If the machine does not come with a specific cleaning agent meant for it, then you can try this one from Cofiza. Not too hard on the machine, since it’s also recommended for a daily backwash regimen.

Since it’s powder form it’s going to be easier to control how much of it you add to the water. It’s a 20 oz bottle, so it’s going to last you a few months.

It’s meant to flush out any residue, coffee oils and grip that may have built up in the grouphead, filter and valves so it’s going to o its job just right.

You can check the listing on Amazon here, and read the reviews as well.

Finally, run an entire tank of hot water through the machine. This will ensure you’ve gotten all the detergent out of your machine, and it’s also going to provide a final hot rise.

This is a lot of water, I know, but espresso is espresso and having your machine completely clean is key here.

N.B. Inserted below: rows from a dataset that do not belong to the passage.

Simulation summary

DFT (r2SCAN) gives rhombohedral Sr₃BiI₃ (R3̄c) a modulus of rigidity (G) of 9 GPa and a tensile modulus of 22 GPa.

r²SCAN+rVV10 predicts that trigonal NdAlTeO₆ (P3̄1c) (remark: 4f moments left out) has a magnetic moment per atom of 0.00 μB per atom.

[GLLB-SC] Cs2NaInCl6 (cesium sodium indium chloride) [Fm-3m, No. 225]: calculated band gap = 5.9 eV [observed: optical gap 4.9 eV (powder, UV-vis absorption)]
[DFT-PBEsol] FeSi-type cobalt monosilicide: bulk modulus = 242 GPa [observed: bulk modulus 207 GPa]
[rSCAN] lithium tantalum oxide Li5TaO5 [C2/m, No. 12], -0.8% uniaxial deformation along [100]: volume = 10 Å³ per atom
[DFT-PBEsol] Ni3Co5SiGe3 [P3m1, No. 156], at a pressure of 8 GPa: change in volume = -3.348 %
[DFT-PBE] intermetallic IrCo2Ni [P3m1, No. 156]: formation energy = 0.1 eV per atom
[PET-OMAD-S (machine-learned potential)] ordered Hf0.25Ti0.75Si [Pmmm, No. 47]: volume = 15 Å³ per atom
[DFT-PBEsol] tantalum niobium tungsten silicide TaNbW2Si8 [Cmm2, No. 35], Cmm2-type order, 50% pairs of dissimilar atoms: volume = 14 Å³ per atom
[PBE+D3(BJ)] SnHfS2Se2 [Pm, No. 6], at a pressure of 1 GPa: lattice constant a = 5.812 Å, lattice constant b = 3.684 Å, lattice constant c = 6.471 Å, density = 6.226 g/cm³, mean distance to the nearest neighbour = 2.583 Å, shortest distance from Se to its first shell of neighbours = 2.674 Å
[rVV10] BiSbAs2O8 [Pm, No. 6], +1% uniaxial deformation along [001]: lattice constant a = 4.805 Å, lattice constant b = 7.241 Å, lattice constant c = 5.262 Å, density = 5.555 g/cm³, mean distance to the nearest neighbour = 1.792 Å, shortest distance from O to its first shell of neighbours = 1.702 Å
[PBE0@PBE] ordered Ga0.5Al0.5Sb [Cm, No. 8], +0.8% uniaxial deformation along [001]: calculated band gap = 1.6 eV
[DFT-PBE] SnHfO2S [P4/mmm], at 4 GPa: hole mass (harmonic mean over directions) = 0.131 m_e
[GFN1-xTB (tight binding)] PbSi5N8 [Pm, No. 6]: shear modulus (Hill average) = 62.59 GPa, Young's modulus (Hill average) = 164.1 GPa, Poisson's ratio (Hill average) = 0.311, longitudinal speed of sound in a polycrystal = 7.189 km/s, transverse speed of sound in a polycrystal = 3.764 km/s
[MACE-MPA-0+D3(BJ) (machine-learned potential)] lithium tantalum vanadium oxide Li2TaVO6 [R-3, No. 148], cell parameters taken from Li2TaAsO6: elastic constant C44 = 114.5 GPa
[DFT (LDA)] GaAl3N4 [P3m1]: lowest optical phonon at the zone centre (negative if imaginary) = 131.7 cm⁻¹
[DFT-PBEsol] LiInO2 [R-3m]: formation energy = -1.7 eV per atom
[DFT-PBE] ordered Mg0.375Zn0.625O [Pm, No. 6], +2.25% shear, axes [001] and [010]: mean distance to the nearest neighbour = 1.992 Å, shortest distance from O to its first shell of neighbours = 1.981 Å, longest distance from O to its first shell of neighbours = 2.023 Å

How to descale an espresso machine

espresso machine

Descaling your espresso machine is a little different than simply cleaning the machine.

Luckily it’s not as complex a process, since you’re only going to need to rinse the machine with a solution.

As for how often, more than once every 4-6 months won’t be necessary. This is because in ares with regular water the buildup requires several months, even years.

If you live in a hardwater area, you’ll have to do this more often, possibly every 3 months. This strip test fro Amazon can tell you the quality of your drinking water.

This way you’ll know how hard or soft your water is, which can influence everything, including washing machine, dishwasher, toilets, and so on.

Use vinegar, citric acid, or commercial descaler

There’s several ways you can do this. You can use vinegar or citric acid, or a commercial descaler. Funny enough, most commercial descalers are simply citric acid that’s already blended with water.

If you decide to use vinegar then know that you’re going to need to do some very thorough rinsing after you’re done. The small can stay there for a long time, and no one wants to smell hot vinegar.

1. Run the solution through the machine once

If using vinegar make a solution of 1:2 vinegar and water, and fill the tank. Let it run completely, then run an entire tank of clean water to rinse the machine.

If you still smell vinegar, run another full tank.

Vinegar should not be balsamic vinegar ! Use only white or distilled vinegar.

If it has the floaty bits at the bottom of the bottle, it’s still safe to use, just make sure those bits don’t get into the espresso machine.

If using citric acid, you can dissolve about 3 tablespoons of citric acid to a full tank of water, and make sure the water is warm to completely dissolve it.

Run the full tank of water to descale the machine, and then run another full tank of clean water to rinse.

If using a commercial descaling agent, make sure you follow the instructions printed on the package. And then run an entire tank of clean water to rinse.

You can find a good descaling agent on Amazon, and it comes as a 2-pack.

Conclusion

Cleaning and descaling your espresso machine is what’s going to keep it alive and kicking for years to come. When you buckle up and decide to get yourself one of these bad boys, it’s a bit of an investment.

Taking very good care of it will spare you money down the line, and it’s also going to make sure you get a good cup of espresso every time your brew.

A good espresso is a clean espresso. If your espresso has become especially bitter or sour, a good, deep cleaning might just do the trick.